I sauntered into the local post office the other day to use the cash machine, a usually mundane event that requires no consciousness whatsoever.
Since many cash machines in Japan are located inside buildings such as banks and post offices, some ATMs are not accessible after hours. As a result, crime at ATMs is scant. So I was startled to find two men in black waiting for me as I left the machine at around 9 a.m. They accosted me before I could even get to the door.
Befuddled, I scrutinized the men for a moment. Their suits were actually dark gray, not black, and they were, thankfully, employees of the post office. I vaguely recalled a bit of hustle and bustle as I entered the post office, but hadn’t taken much notice as my mind was on the fresh, crisp yen notes that would soon spit themselves out of the ATM.
The two employees were bowing deeply while the senior of the two said, “We’re so sorry, Amy-san” while holding something blue in his extended hands. Sorry about what, I wondered. Looking over their bowed backs, I could see the vacant post office counter.
What could be so important that these men, who comprise the entire staff of the post office, would abandon their posts?
“We’re terribly sorry,” he iterated.
Gosh, had someone died? Again, he thrust his hand out with the blue thing in it, and said, “The other day when you were in here, we gave you the wrong change for your transaction.” Another deep bow.
“You did?” I said, trying to recall. Honestly, I couldn’t even remember that I’d been to the post office, let alone actually carried out a transaction. Such prosaic visits are routinely followed by complete amnesia after they have been checked off my “to do” list.
At this point I realized I should probably accept the blue thing he was trying to give me. But there was more. The other guy was holding a white thing. And a cash envelope.
I still couldn’t clearly recall the incident, but hey, if people were giving out free money, I wasn’t going to knock it back.
So I put out my hands and accepted the gifts: the standard pack of white tissues, a blue face towel and the Japan Post cash envelope. On the front of the envelope was written, in pencil, “¥10.”
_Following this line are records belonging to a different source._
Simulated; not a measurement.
{"formula": "LiCaAlF6", "space_group": "P-31c", "property": "the elastic constants, and the bulk, shear and Young's moduli", "method": {"name": "small strains, starting from the crystal as relaxed in PBE", "program": "our DFT code", "run_in": "PBE", "as_run": ["Our DFT code strained the relaxed crystal, in PBE."], "in_general": "The cell is strained slightly along each independent direction, its atoms are relaxed, and the elastic constants are read from the stresses, in the ground state's own method and magnetic order. The moduli are Hill's means for a dense polycrystal at 0 K. They say how a perfect crystal gives at first, and nothing of when it yields or breaks. Our DFT code, VASP or ABINIT gives the forces and stresses, and our own scripts fit the constants to them. Outside our DFT code they also relax the atoms, and they correct VASP's stress for its cutoff."}, "notes": ["Our DFT code strained the relaxed crystal, in PBE."], "structure": {"cell": {"a": 5.077, "c": 9.756}, "sites": [["Li", "2c", "1/3", "2/3", 0.25], ["Ca", "2b", 0, 0, 0], ["Al", "2d", "2/3", "1/3", 0.25], ["F", "12i", 0.0308, 0.3756, 0.6433]], "relaxed_in": "PBE", "starting_structure": "a measured one from the Crystallography Open Database"}, "values": {"bulk_modulus_in_GPa": 66, "shear_modulus_in_GPa": 35, "Young's_modulus_in_GPa": 90}, "notes_on_the_results": {"notes": ["Elastic constants in GPa (atoms relaxed under strains of about 1%, x along a and y in the plane of a and b): C₁₁ = 111, C₁₂ = 39.9, C₁₃ = 46.7, C₃₃ = 102, C₄₄ = 45.6, C₁₅ = 15.6.", "A polycrystal, by Hill's mean: bulk modulus 65.5 GPa, shear modulus 35.3 GPa, Young's modulus 89.8 GPa, Poisson's ratio 0.27."]}, "run_times": {"this_calculation": ["Our DFT code, PBE relaxation in a fixed cell for the elastic constants, 4 runs (18 atoms, 108 k-points): from 6 s to 18 s (both of those: 5 steps) on 16 vCPUs, summing to 39 s.", "Our DFT code, PBE relaxation in a fixed cell for the elastic constants (18 atoms, 108 k-points, 1 step): 11 s on 4 vCPUs (Intel Xeon).", "Together these used 11 vCPU-minutes."]}}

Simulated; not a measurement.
{"formula": "Sr6AuP2N", "space_group": "P2_1/c", "property": "electric field gradients and quadrupole couplings", "method": {"name": "r²SCAN+rVV10", "program": "dft", "known_error": "In our tests on 74 crystals, 83 quadrupole couplings of various elements lay typically 10% from the measured ones, and within 25% four times in five, though small ones can be far off."}, "notes": ["The gradients are for atoms at rest. Vzz is the tensor's principal value of largest size. A coupling is the size of eQVzz/h, for the isotope's tabulated quadrupole moment Q (Stone, IAEA, INDC(NDS)-0833, 2021). A site's number counts its element's sites in the structure's order. The gradients are calculated with harder PAW data than usual, which can change the gradients at elements other than Au by about a tenth.", "Spin–orbit coupling is left out, which can move the gradients at and beside Au. In our tests it moved some heavy elements' by next to nothing, and Bi's in Bi₂Se₃ by over half.", "The remaining notes are on the crystal's structure and ground state.", "The ground state's two gaps alone don't show whether spin–orbit coupling has inverted the bands."], "caution": "The crystal's structure or ground state is in some doubt; see the notes after the results.", "values": {"sites": {"Sr1": {"Vzz_1e21_V_per_m2": -6.6, "asymmetry": 0.23, "isotope": "87Sr", "quadrupole_coupling_size_MHz": 48.7, "highest_NQR_line_MHz": 8.08}, "Sr2": {"Vzz_1e21_V_per_m2": -8.98, "asymmetry": 0.19, "isotope": "87Sr", "quadrupole_coupling_size_MHz": 66.2, "highest_NQR_line_MHz": 11.0}, "Sr3": {"Vzz_1e21_V_per_m2": 9.71, "asymmetry": 0.24, "isotope": "87Sr", "quadrupole_coupling_size_MHz": 71.6, "highest_NQR_line_MHz": 11.9}, "P": {"Vzz_1e21_V_per_m2": 2.4, "asymmetry": 0.23}, "N": {"Vzz_1e21_V_per_m2": 1.53, "asymmetry": 0.79, "isotope": "14N", "quadrupole_coupling_size_MHz": 0.755, "highest_NQR_line_MHz": 0.716}}}, "structure": {"cell": {"a": 7.219, "b": 7.828, "c": 12.127, "beta": 121.3}, "sites": [["Sr", "4e", 0.1439, 0.168, 0.4386], ["Sr", "4e", 0.2644, 0.7114, 0.4174], ["Sr", "4e", 0.4318, 0.0658, 0.2747], ["Au", "2a", 0, 0, 0], ["P", "4e", 0.1865, 0.0989, 0.7327], ["N", "2d", 0.5, 0, 0.5]], "relaxed_in": "r²SCAN+rVV10", "starting_structure": "a calculated one from the Alexandria database"}, "ground_state": {"method": "r²SCAN+rVV10", "program": "dft", "energy_above_hull_meV_per_atom": 98, "magnetic_order": "none"}, "notes_on_the_results": {"notes": ["By Löwdin's projections, Au's d orbitals hold 9.69 electrons, and dxy + dx²−y² − (dxz + dyz)/2 − dz² is +0.02, with z along the axis of Vzz. These counts move charge from anions to cations, so they compare only between sites with like neighbours, and to about 0.03 electron. A positive imbalance makes Vzz more positive, but uneven p orbitals, which aren't counted, often outweigh it.", "The remaining notes are on the crystal's structure and ground state.", "In r²SCAN+rVV10, a gap as narrow as this crystal's is often half the real one, or less."]}, "run_times": {"this_property": ["r²SCAN+rVV10 single point with electric field gradients (20 atoms, 72 k-points, 800 eV cutoff): 48 s on 16 vCPUs (Intel Xeon).", "r²SCAN+rVV10 single point (20 atoms, 72 k-points): 28 s on 16 vCPUs (Intel Xeon).", "Together these used 20 vCPU-minutes."]}}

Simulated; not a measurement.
{"formula": "RbCaNbS4", "space_group": "P2_1/m", "property": "refractive index and optical absorption", "method": {"name": "r²SCAN+rVV10 by independent particles, moved to HSE06's gap, without excitons, local fields, phonons or spin–orbit coupling", "program": "dft", "known_error": "In our tests on 54 crystals with direct gaps over 1.2 eV, it missed the refractive index measured below the gap by 3% on average, while Abbe numbers were about a quarter too high, and absorption near the edge was often only half the measured."}, "notes": ["The onsets share the error of HSE06's gap. In our tests on 150 semiconductors to which it gave 1 to 4 eV, HSE06 missed the measured gap by 0.3 eV on average, and was up to about 1 eV too narrow in ionic ones.", "The remaining notes are on the crystal's structure and ground state.", "The gap in r²SCAN+rVV10 is typically 20 to 30% too narrow, by our tests."], "values": {"refractive_index_at_long_wavelengths": 2.23, "electronic_permittivity": 4.97, "refractive_index_at_589_nm": 2.38, "refractive_index_at_589_nm_by_polarisation": {"nearly perpendicular to the ab plane": 2.32, "along b": 2.38, "at 6° from a": 2.44}, "birefringence_at_long_wavelengths": 0.091, "birefringence_at_589_nm": 0.118, "abbe_number": 10, "onset_of_direct_absorption_at_1_per_μm_eV": 3.3, "onset_above_band_gap_eV": 0.34, "onset_of_direct_absorption_at_10_per_μm_eV": 3.43, "direct_absorption_at_589_nm_per_μm": 0, "efficiency_of_an_ideal_solar_cell_0.5_μm_thick_by_direct_absorption_percent": 2.3}, "structure": {"cell": {"a": 6.73, "b": 6.843, "c": 8.955, "beta": 108.02}, "sites": [["Rb", "2e", 0.2375, 0.25, 0.4393], ["Ca", "2e", 0.2763, 0.25, 0.9501], ["Nb", "2e", 0.7237, 0.25, 0.8265], ["S", "2e", 0.9235, 0.25, 0.6632], ["S", "2e", 0.9321, 0.25, 0.0772], ["S", "4f", 0.5022, 0.0073, 0.2129]], "relaxed_in": "r²SCAN+rVV10", "starting_structure": "a calculated one from the Alexandria database"}, "ground_state": {"method": "r²SCAN+rVV10", "program": "dft", "energy_above_hull_meV_per_atom": 41, "magnetic_order": "none"}, "notes_on_the_results": {"notes": ["Every transition is moved up by 0.62 eV, which makes the least direct gap 3.03 eV, as in HSE06. The band gap in HSE06 is 2.96 eV, and without phonons nothing is absorbed between the two.", "The transition across r²SCAN+rVV10's least direct gap, at Γ, is forbidden or nearly so: its Kane energy 2|p|²/m is under 0.01 eV. The first transition at that point whose mean Kane energy is 1 eV or more lies 0.40 eV higher.", "Some polarisation reaches 1 per μm at 3.26 eV, and at 3.53 eV all of them do, a spread of 0.26 eV. The first polarisation lies along b and the last at 50° from a, 90° apart.", "Up to 10 eV, the mean ε₂, smoothed by 0.1 eV, has peaks of 6.1 at 3.9 eV, 6.5 at 5.1 eV and 5.8 at 6.6 eV.", "Sunlight (AM1.5G) offers 2.1 mA/cm² above the band gap of 2.96 eV, of which a film 500 nm thick on a mirror, with no reflection at its front, absorbs 1.0 by direct transitions. With only the radiative loss of a perfect absorber with that gap, a film's efficiency would be 2.3%."]}, "run_times": {"this_property": ["HSE06 single point with band energies (14 atoms, 24 k-points, bands at 6 k-points): 23 s on 16 vCPUs (Intel Xeon).", "r²SCAN+rVV10 single point with independent-particle optics (14 atoms, 48 k-points, 24-point k-mesh for the optics, 146 bands, k·p interpolation between the k-points): 70 s on 4 vCPUs (Intel Xeon).", "r²SCAN+rVV10 single point with independent-particle optics (14 atoms, 48 k-points, 1 k-point for the optics, 46 empty bands): 38 s on 4 vCPUs (Intel Xeon).", "Together these used 13 vCPU-minutes."]}}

You really shouldn’t have worried, I said, realizing the implications: Someone had to do overtime the night before to track down how in the world they ended up ¥10 over (about 8 cents!) and who was responsible for it.
Perhaps it was attributed to the shape-shifting qualities of the foreigner that had distracted the employee and accounted for the error. A meeting would have followed to discuss how to fix the ¥10 problem, in which various gifts would be suggested for compensation and emotional trauma.
In my small Japanese community, people don’t give gifts in multiples of even numbers (it’s bad luck), so while the envelope with the ¥10 coin and a face towel would have made a fine pair, protocol dictated that an extra pack of tissues would make an even three, so to speak.
The senior employee mentioned, just so it didn’t go overlooked, that the ¥10 they had inadvertently swindled out of me was inside the envelope. I cast a doubtful eye inside, but indeed, there it was! It wasn’t the newly minted, shiny coin I would have rather accepted, mind you, and a bit of warmth from having been held in another’s hand first would have been welcome on this chilly day, but nonetheless, I accepted the cold and dirty coin snuggling in the corner of the envelope.
And while we’re at it, I may as well admit that the “¥10” penciled in on the face of the envelope could have been written with a calligraphy pen instead. As a matter of fact, it had been a little carelessly written, if you ask me, the amount underlined twice as if it was of some importance. The only thing missing was an exclamation point. And not just one.
I could almost hear the applause when they handed me the gifts in the manner of presenting an Academy Award. I had to fight back a curtsey.
With my shoulders thrown back and my posture more erect, I accepted my gifts, smiled politely and proceeded out of the post office over an imaginary red carpet while the entire staff bowed ceremoniously in the aftermath of my aura. A moment of princess.
It’s times like these that I chuckle to myself and am reminded why I love living in Japan. Even more importantly, perhaps, is that these small but distinct acts of Japanese kindness so eloquently answer the burning question of my native countrymen: Why do you still live in Japan — rather than living in the “land of the free” (where you can access almost all ATMs 24 hours a day) and the “home of the brave” (where you just might get mugged for doing so)?
Oh, and just in case you’re wondering what I did with the ¥10, I decided to save it.